TASK DETAILS ▸ Only lines containing the word "scaling" belong in the answer; copy each one from the records.

DATA ▸
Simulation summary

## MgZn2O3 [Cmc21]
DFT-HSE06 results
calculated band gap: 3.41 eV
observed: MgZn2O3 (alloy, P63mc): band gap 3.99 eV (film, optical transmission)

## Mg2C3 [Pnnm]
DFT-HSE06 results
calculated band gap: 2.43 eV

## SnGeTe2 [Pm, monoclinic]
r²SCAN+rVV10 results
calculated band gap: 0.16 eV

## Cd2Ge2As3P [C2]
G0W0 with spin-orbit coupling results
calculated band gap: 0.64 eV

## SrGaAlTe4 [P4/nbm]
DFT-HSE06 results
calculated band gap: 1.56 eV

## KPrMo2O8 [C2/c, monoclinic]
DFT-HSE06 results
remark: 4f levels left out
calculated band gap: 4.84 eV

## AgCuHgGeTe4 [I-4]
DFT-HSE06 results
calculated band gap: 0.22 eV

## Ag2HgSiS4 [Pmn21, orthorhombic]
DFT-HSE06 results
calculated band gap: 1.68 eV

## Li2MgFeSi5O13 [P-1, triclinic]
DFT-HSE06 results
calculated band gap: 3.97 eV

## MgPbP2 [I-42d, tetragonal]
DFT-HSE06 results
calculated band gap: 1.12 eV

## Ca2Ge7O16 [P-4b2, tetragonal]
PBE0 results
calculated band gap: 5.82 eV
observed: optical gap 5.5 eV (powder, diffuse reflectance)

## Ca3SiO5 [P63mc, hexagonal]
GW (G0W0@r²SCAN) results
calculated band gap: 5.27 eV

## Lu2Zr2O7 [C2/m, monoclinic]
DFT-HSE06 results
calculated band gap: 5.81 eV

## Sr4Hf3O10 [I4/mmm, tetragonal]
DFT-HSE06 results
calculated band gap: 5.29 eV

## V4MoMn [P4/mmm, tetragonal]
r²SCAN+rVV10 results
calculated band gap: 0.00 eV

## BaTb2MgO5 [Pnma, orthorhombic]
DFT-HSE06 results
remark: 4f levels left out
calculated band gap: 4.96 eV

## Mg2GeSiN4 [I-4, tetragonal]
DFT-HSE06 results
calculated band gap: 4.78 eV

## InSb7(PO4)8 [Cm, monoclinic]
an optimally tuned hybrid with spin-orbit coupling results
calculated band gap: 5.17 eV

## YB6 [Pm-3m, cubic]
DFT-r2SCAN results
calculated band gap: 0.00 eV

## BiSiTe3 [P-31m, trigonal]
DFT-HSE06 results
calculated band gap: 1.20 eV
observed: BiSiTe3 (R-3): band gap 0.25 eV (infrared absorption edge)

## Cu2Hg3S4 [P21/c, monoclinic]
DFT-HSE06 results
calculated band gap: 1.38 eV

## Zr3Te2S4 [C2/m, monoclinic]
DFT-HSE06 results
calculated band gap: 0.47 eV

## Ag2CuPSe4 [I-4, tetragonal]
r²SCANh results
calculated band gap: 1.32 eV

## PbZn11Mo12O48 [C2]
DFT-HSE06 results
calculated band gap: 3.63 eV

...

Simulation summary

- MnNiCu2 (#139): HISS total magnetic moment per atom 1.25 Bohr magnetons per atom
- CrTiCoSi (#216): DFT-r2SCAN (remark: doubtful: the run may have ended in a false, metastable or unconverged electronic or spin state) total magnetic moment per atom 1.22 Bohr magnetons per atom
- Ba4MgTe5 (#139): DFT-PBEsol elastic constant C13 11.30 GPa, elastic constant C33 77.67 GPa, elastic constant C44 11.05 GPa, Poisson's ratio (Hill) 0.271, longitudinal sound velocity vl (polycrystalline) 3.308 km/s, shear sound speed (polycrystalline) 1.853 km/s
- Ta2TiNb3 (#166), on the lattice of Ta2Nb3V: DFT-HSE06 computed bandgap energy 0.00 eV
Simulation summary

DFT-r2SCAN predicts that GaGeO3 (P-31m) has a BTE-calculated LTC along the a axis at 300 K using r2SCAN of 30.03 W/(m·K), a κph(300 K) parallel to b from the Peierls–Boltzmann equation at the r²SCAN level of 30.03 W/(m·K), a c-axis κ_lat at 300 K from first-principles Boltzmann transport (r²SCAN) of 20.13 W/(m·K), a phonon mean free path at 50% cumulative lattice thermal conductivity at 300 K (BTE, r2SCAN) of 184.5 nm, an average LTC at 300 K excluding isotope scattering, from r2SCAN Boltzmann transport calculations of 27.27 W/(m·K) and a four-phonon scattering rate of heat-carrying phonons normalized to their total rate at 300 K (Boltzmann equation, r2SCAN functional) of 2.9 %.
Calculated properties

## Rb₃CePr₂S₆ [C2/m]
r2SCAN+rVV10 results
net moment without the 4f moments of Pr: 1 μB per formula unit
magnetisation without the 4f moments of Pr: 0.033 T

==

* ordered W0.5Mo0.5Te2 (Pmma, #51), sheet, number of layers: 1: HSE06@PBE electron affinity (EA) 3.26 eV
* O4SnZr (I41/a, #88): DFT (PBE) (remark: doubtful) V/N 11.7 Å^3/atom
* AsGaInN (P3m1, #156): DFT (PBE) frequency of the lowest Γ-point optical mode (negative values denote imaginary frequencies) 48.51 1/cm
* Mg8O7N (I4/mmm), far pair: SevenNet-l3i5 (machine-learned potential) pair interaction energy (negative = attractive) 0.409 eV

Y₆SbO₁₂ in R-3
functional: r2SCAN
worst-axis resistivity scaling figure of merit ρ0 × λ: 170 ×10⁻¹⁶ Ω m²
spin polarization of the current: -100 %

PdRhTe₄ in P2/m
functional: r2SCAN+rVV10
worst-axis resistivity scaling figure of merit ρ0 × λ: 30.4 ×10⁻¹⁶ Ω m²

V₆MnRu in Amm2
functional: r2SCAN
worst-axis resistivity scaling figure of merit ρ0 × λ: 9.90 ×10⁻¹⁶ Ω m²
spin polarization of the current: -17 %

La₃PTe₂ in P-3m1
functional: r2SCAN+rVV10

TASK RESPONSE ▸
worst-axis resistivity scaling figure of merit ρ0 × λ: 170 ×10⁻¹⁶ Ω m²
worst-axis resistivity scaling figure of merit ρ0 × λ: 30.4 ×10⁻¹⁶ Ω m²
worst-axis resistivity scaling figure of merit ρ0 × λ: 9.90 ×10⁻¹⁶ Ω m²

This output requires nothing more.